Milestones (CL 1193) is a studio album by American jazz trumpeter and composer Miles Davis, recorded with his "first great quintet" augmented as a sextet. It was released in 1958 by Columbia Records.

Milestones is one of Davis' first forays into the developing modal jazz experiments – with his composition "Milestones", listed on the original LP issue as "Miles". (This modal piece is not to be confused with the earlier composition with the same title recorded by Davis and Charlie Parker in 1947.) These modal techniques were continued and expanded on the groundbreaking album Kind of Blue.

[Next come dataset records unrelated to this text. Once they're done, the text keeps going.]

Relaxed structures: Zr4MoC5

A uniaxial stress strained Zr4MoC5 along [0001]. Positive strain is tensile. Indices refer to the conventional cell of the ordered crystal (R-3m). On the cubic axes of the simpler crystal in which Zr and Mo aren't told apart, [0001] is of the type <111>. The atoms and the rest of the lattice relaxed, so that the only stress is the imposed one.

Zr4MoC5 (R-3m), relaxed in r2SCAN (VASP):
{"group": "R-3m", "cell": {"a": 3.278, "c": 40.132}, "sites": [["C", "3a", 0, 0, 0], ["C", "6c", 0, 0, 0.1964], ["C", "6c", 0, 0, 0.4019], ["Mo", "3b", 0, 0, 0.5], ["Zr", "6c", 0, 0, 0.1025], ["Zr", "6c", 0, 0, 0.2992]]}

Zr4MoC5 (R-3m), relaxed in PBEsol (VASP):
{"group": "R-3m", "cell": {"a": 3.251, "c": 39.804}, "sites": [["C", "3a", 0, 0, 0], ["C", "6c", 0, 0, 0.1962], ["C", "6c", 0, 0, 0.4019], ["Mo", "3b", 0, 0, 0.5], ["Zr", "6c", 0, 0, 0.1026], ["Zr", "6c", 0, 0, 0.2992]]}

Zr4MoC5 (R-3m), +0.8% uniaxial strain along [0001], relaxed in r2SCAN (VASP):
{"group": "R-3m", "cell": {"a": 3.272, "c": 40.453}, "sites": [["C", "3a", 0, 0, 0], ["C", "6c", 0, 0, 0.1965], ["C", "6c", 0, 0, 0.4019], ["Mo", "3b", 0, 0, 0.5], ["Zr", "6c", 0, 0, 0.1025], ["Zr", "6c", 0, 0, 0.2992]]}

Zr4MoC5 (R-3m), +0.8% uniaxial strain along [0001], relaxed in PBEsol (VASP):
{"group": "R-3m", "cell": {"a": 3.244, "c": 40.122}, "sites": [["C", "3a", 0, 0, 0], ["C", "6c", 0, 0, 0.1963], ["C", "6c", 0, 0, 0.4019], ["Mo", "3b", 0, 0, 0.5], ["Zr", "6c", 0, 0, 0.1025], ["Zr", "6c", 0, 0, 0.2992]]}

Zr4MoC5 (R-3m), +1.6% uniaxial strain along [0001], relaxed in r2SCAN (VASP):
{"group": "R-3m", "cell": {"a": 3.266, "c": 40.774}, "sites": [["C", "3a", 0, 0, 0], ["C", "6c", 0, 0, 0.1965], ["C", "6c", 0, 0, 0.4019], ["Mo", "3b", 0, 0, 0.5], ["Zr", "6c", 0, 0, 0.1024], ["Zr", "6c", 0, 0, 0.2993]]}

Zr4MoC5 (R-3m), +1.6% uniaxial strain along [0001], relaxed in PBEsol (VASP):
{"group": "R-3m", "cell": {"a": 3.238, "c": 40.441}, "sites": [["C", "3a", 0, 0, 0], ["C", "6c", 0, 0, 0.1964], ["C", "6c", 0, 0, 0.4019], ["Mo", "3b", 0, 0, 0.5], ["Zr", "6c", 0, 0, 0.1024], ["Zr", "6c", 0, 0, 0.2992]]}

Zr4MoC5 (R-3m), +2.4% uniaxial strain along [0001], relaxed in r2SCAN (VASP):
{"group": "R-3m", "cell": {"a": 3.261, "c": 41.096}, "sites": [["C", "3a", 0, 0, 0], ["C", "6c", 0, 0, 0.1965], ["C", "6c", 0, 0, 0.4019], ["Mo", "3b", 0, 0, 0.5], ["Zr", "6c", 0, 0, 0.1023], ["Zr", "6c", 0, 0, 0.2993]]}

Zr4MoC5 (R-3m), +2.4% uniaxial strain along [0001], relaxed in PBEsol (VASP):
{"group": "R-3m", "cell": {"a": 3.232, "c": 40.759}, "sites": [["C", "3a", 0, 0, 0], ["C", "6c", 0, 0, 0.1964], ["C", "6c", 0, 0, 0.4019], ["Mo", "3b", 0, 0, 0.5], ["Zr", "6c", 0, 0, 0.1023], ["Zr", "6c", 0, 0, 0.2993]]}

Zr4MoC5 (R-3m), +2.4% uniaxial strain along [0001], other dimensions held, relaxed in r2SCAN (VASP):
{"group": "R-3m", "cell": {"a": 3.278, "c": 41.096}, "sites": [["C", "3a", 0, 0, 0], ["C", "6c", 0, 0, 0.1965], ["C", "6c", 0, 0, 0.4019], ["Mo", "3b", 0, 0, 0.5], ["Zr", "6c", 0, 0, 0.1023], ["Zr", "6c", 0, 0, 0.2993]]}

Zr4MoC5 (R-3m), +2.4% uniaxial strain along [0001], other dimensions held, relaxed in PBEsol (VASP):
{"group": "R-3m", "cell": {"a": 3.251, "c": 40.759}, "sites": [["C", "3a", 0, 0, 0], ["C", "6c", 0, 0, 0.1964], ["C", "6c", 0, 0, 0.402], ["Mo", "3b", 0, 0, 0.5], ["Zr", "6c", 0, 0, 0.1024], ["Zr", "6c", 0, 0, 0.2993]]}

It was also the last time the rhythm section of Philly Joe Jones, Red Garland and Paul Chambers played with Davis on record.

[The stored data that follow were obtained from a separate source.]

Relaxed structures: BaCl2

Films of BaCl2 with (111) faces were cut to different thicknesses. Each has the bulk's composition, and bare surfaces. The in-plane lattice was held at the bulk's, and all atoms relaxed.

The (111) surface of BaCl2 (Fm-3m), 4.3 Å film, relaxed in PBE (Quantum ESPRESSO):
3
Lattice="5.2259 0 0 -2.6129 4.5257 0 0 0 15.1342" pbc="T T F"
Cl 0 0 6.447
Ba 0 3.017 7.567
Cl 2.613 1.509 8.687

The (111) surface of BaCl2 (Fm-3m), 4.3 Å film, relaxed in PBEsol (VASP):
3
Lattice="5.1082 0 0 -2.5541 4.4238 0 0 0 15.1342" pbc="T T F"
Cl 0 0 6.476
Ba 0 2.949 7.567
Cl 2.554 1.475 8.659

The (111) surface of BaCl2 (Fm-3m), 4.3 Å film, relaxed in r2SCAN (VASP):
3
Lattice="5.1854 0 0 -2.5927 4.4907 0 0 0 15.1342" pbc="T T F"
Cl 0 0 6.454
Ba 0 2.994 7.567
Cl 2.593 1.497 8.68

The (111) surface of BaCl2 (Fm-3m), 8.5 Å film, relaxed in PBE (Quantum ESPRESSO):
6
Lattice="5.2259 0 0 -2.6129 4.5257 0 0 0 19.4026" pbc="T T F"
Cl 0 0 6.485
Ba 0 3.017 7.593
Cl 2.613 1.509 8.666
Cl 0 3.017 10.736
Ba 2.613 1.509 11.809
Cl 0 0 12.918

The (111) surface of BaCl2 (Fm-3m), 8.5 Å film, relaxed in PBEsol (VASP):
6
Lattice="5.1082 0 0 -2.5541 4.4238 0 0 0 19.4026" pbc="T T F"
Cl 0 0 6.561
Ba 0 2.949 7.639
Cl 2.554 1.475 8.689
Cl 0 2.949 10.714
Ba 2.554 1.475 11.763
Cl 0 0 12.842

The (111) surface of BaCl2 (Fm-3m), 8.5 Å film, relaxed in r2SCAN (VASP):
6
Lattice="5.1854 0 0 -2.5927 4.4907 0 0 0 19.4026" pbc="T T F"
Cl 0 0 6.503
Ba 0 2.994 7.602
Cl 2.593 1.497 8.672
Cl 0 2.994 10.731
Ba 2.593 1.497 11.801
Cl 0 0 12.899

The (111) surface of BaCl2 (Fm-3m), 12.8 Å film, relaxed in PBE (Quantum ESPRESSO):
9
Lattice="5.2259 0 0 -2.6129 4.5257 0 0 0 23.6711" pbc="T T F"
Cl 0 0 6.481
Ba 0 3.017 7.591
Cl 2.613 1.509 8.656
Cl 0 3.017 10.76
Ba 2.613 1.509 11.836
Cl 0 0 12.911
Cl 2.613 1.509 15.015
Ba 0 0 16.081
Cl 0 3.017 17.19

The (111) surface of BaCl2 (Fm-3m), 12.8 Å film, relaxed in PBEsol (VASP):
9
Lattice="5.1082 0 0 -2.5541 4.4238 0 0 0 23.6711" pbc="T T F"
Cl 0 0 6.605
Ba 0 2.949 7.684
Cl 2.554 1.475 8.725
Cl 0 2.949 10.783
Ba 2.554 1.475 11.836
Cl 0 0 12.888
Cl 2.554 1.475 14.946
Ba 0 0 15.987
Cl 0 2.949 17.066

The (111) surface of BaCl2 (Fm-3m), 12.8 Å film, relaxed in r2SCAN (VASP):
9
Lattice="5.1854 0 0 -2.5927 4.4907 0 0 0 23.6711" pbc="T T F"
Cl 0 0 6.515
Ba 0 2.994 7.616
Cl 2.593 1.497 8.676
Cl 0 2.994 10.766
Ba 2.593 1.497 11.836
Cl 0 0 12.905
Cl 2.593 1.497 14.995
Ba 0 0 16.055
Cl 0 2.994 17.156

The (111) surface of BaCl2 (Fm-3m), 17.1 Å film, relaxed in PBE (Quantum ESPRESSO):
12
Lattice="5.2259 0 0 -2.6129 4.5257 0 0 0 27.9395" pbc="T T F"
Cl 0 0 6.48
Ba 0 3.017 7.589
Cl 2.613 1.509 8.655
Cl 0 3.017 10.756
Ba 2.613 1.509 11.832
Cl 0 0 12.9
Cl 2.613 1.509 15.04
Ba 0 0 16.108
Cl 0 3.017 17.183
Cl 0 0 19.284
Ba 0 3.017 20.35
Cl 2.613 1.509 21.459

The (111) surface of BaCl2 (Fm-3m), 17.1 Å film, relaxed in PBEsol (VASP):
12
Lattice="5.1082 0 0 -2.5541 4.4238 0 0 0 27.9395" pbc="T T F"
Cl 0 0 6.649
Ba 0 2.949 7.729
Cl 2.554 1.475 8.771
Cl 0 2.949 10.826
Ba 2.554 1.475 11.879
Cl 0 0 12.925
Cl 2.554 1.475 15.015
Ba 0 0 16.06
Cl 0 2.949 17.113
Cl 0 0 19.168
Ba 0 2.949 20.211
Cl 2.554 1.475 21.29

The (111) surface of BaCl2 (Fm-3m), 17.1 Å film, relaxed in r2SCAN (VASP):
12
Lattice="5.1854 0 0 -2.5927 4.4907 0 0 0 27.9395" pbc="T T F"
Cl 0 0 6.529
Ba 0 2.994 7.624
Cl 2.593 1.497 8.686
Cl 0 2.994 10.773
Ba 2.593 1.497 11.845
Cl 0 0 12.91
Cl 2.593 1.497 15.03
Ba 0 0 16.095
Cl 0 2.994 17.167
Cl 0 0 19.253
Ba 0 2.994 20.315
Cl 2.593 1.497 21.411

Tenor saxophonist John Coltrane's return to Davis' group in 1958 coincided with the "modal phase" albums: Milestones and Kind of Blue (1959) are both considered essential examples of 1950s modern jazz. Davis at this point was experimenting with modes – scale patterns other than major and minor.

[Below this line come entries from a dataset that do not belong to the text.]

Relaxed point defects in CsCB4N3 (P63/mmc)

Each is one defect in a periodic cell, named by the atoms that it adds and removes. Nearby atoms may have rearranged, and its site needn't be the most stable one. Unless it was free, the lattice is the bulk crystal's, which may come from another functional.

One N vacancy (B32C8Cs8N23, net moment 1 μB), relaxed in r2SCAN:
71
Lattice="-10.2394 0 0 5.1197 -8.8676 0 0 0 11.9985" pbc="T T T"
N -3.844 -8.389 3
N -1.276 -8.389 3
N 1.273 -8.383 3
N 3.847 -8.383 3
B -5.118 -7.657 3
B -2.56 -7.703 3
B -0.001 -7.657 3
B 2.56 -7.647 3
C -5.054 -6.18 3
C -0.066 -6.18 3
N 2.56 -6.166 3
B -6.373 -5.439 3
B -3.765 -5.432 3
B -1.355 -5.432 3
B 1.253 -5.439 3
N -6.392 -3.967 3
N -3.807 -3.964 3
N -1.313 -3.964 3
N 1.272 -3.967 3
B -7.68 -3.23 3
B -5.11 -3.223 3
B -2.56 -3.194 3
B -0.009 -3.223 3
C -7.68 -1.75 3
N -5.116 -1.739 3
C -2.56 -1.725 3
N -0.004 -1.739 3
B -8.963 -1.013 3
B -6.396 -1.013 3
B -3.844 -0.991 3
B -1.276 -0.991 3
Cs -5.003 -8.62 6.014
Cs -0.116 -8.62 6.014
Cs -7.68 -4.355 6.029
Cs -2.56 -4.097 6.03
B -3.84 -7.93 8.999
B -1.28 -7.93 8.999
B 1.278 -7.931 8.999
B 3.842 -7.931 8.999
N -5.119 -7.195 8.999
C -2.56 -7.191 8.999
N -0.001 -7.195 8.999
C 2.56 -7.191 8.999
B -5.118 -5.713 8.999
B -2.56 -5.71 8.999
B -0.002 -5.713 8.999
B 2.56 -5.713 8.999
N -6.404 -4.972 8.999
N -3.836 -4.971 8.999
N -1.284 -4.971 8.999
N 1.284 -4.972 8.999
B -6.401 -3.496 8.999
B -3.839 -3.496 8.999
B -1.281 -3.496 8.999
B 1.281 -3.496 8.999
N -7.68 -2.763 8.999
C -5.12 -2.757 8.999
N -2.56 -2.76 8.999
C 0 -2.757 8.999
B -7.68 -1.28 8.999
B -5.119 -1.277 8.999
B -2.56 -1.277 8.999
B -0.001 -1.277 8.999
N -8.963 -0.538 8.999
N -6.396 -0.538 8.999
N -3.844 -0.537 8.999
N -1.275 -0.537 8.999
Cs -5.003 -8.62 11.984
Cs -0.116 -8.62 11.984
Cs -7.68 -4.355 11.969
Cs -2.56 -4.097 11.967
Relaxed crystal structures

AlV2N3 (R-3m), relaxed in r2SCAN:
{"group": "R-3m", "cell": {"a": 2.781, "c": 22.428}, "sites": [["Al", "3a", 0, 0, 0], ["N", "3b", 0, 0, 0.5], ["V", "6c", 0, 0, 0.2237], ["N", "6c", 0, 0, 0.3846]]}

ScTa2CN2 (R-3m), relaxed in r2SCAN:
{"group": "R-3m", "cell": {"a": 3.06, "c": 24.11}, "sites": [["Sc", "3a", 0, 0, 0], ["C", "3b", 0, 0, 0.5], ["Ta", "6c", 0, 0, 0.2219], ["N", "6c", 0, 0, 0.3876]]}

ScTa2CN2 (R-3m), relaxed in revTPSS:
{"group": "R-3m", "cell": {"a": 3.057, "c": 24.049}, "sites": [["Sc", "3a", 0, 0, 0], ["C", "3b", 0, 0, 0.5], ["Ta", "6c", 0, 0, 0.2218], ["N", "6c", 0, 0, 0.3878]]}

Davis plays both trumpet and piano on "Sid's Ahead". He plays trumpet in the ensemble passages and solos on trumpet but switches to piano to accompany the saxophonists in Garland's absence. "Billy Boy" is a solo feature for Garland and the rhythm section.

In a five-star review, Allmusic's Thom Jurek called Milestones a classic album with blues material in both bebop and post-bop veins, as well as the "memorable" title track, which introduced modalism in jazz and defined Davis' subsequent music in the years to follow. Andy Hermann of PopMatters felt that the album offers more aggressive swinging than Kind of Blue and showcases the first session between saxophonists Coltrane and Cannonball Adderley, whose different styles "feed off each other and push each musician to greater heights." Jim Santella of All About Jazz said that the quality of the personnel Davis enlisted was "the very best", even though the sextet was short-lived, and that Milestones is "a seminal album that helped shape jazz history."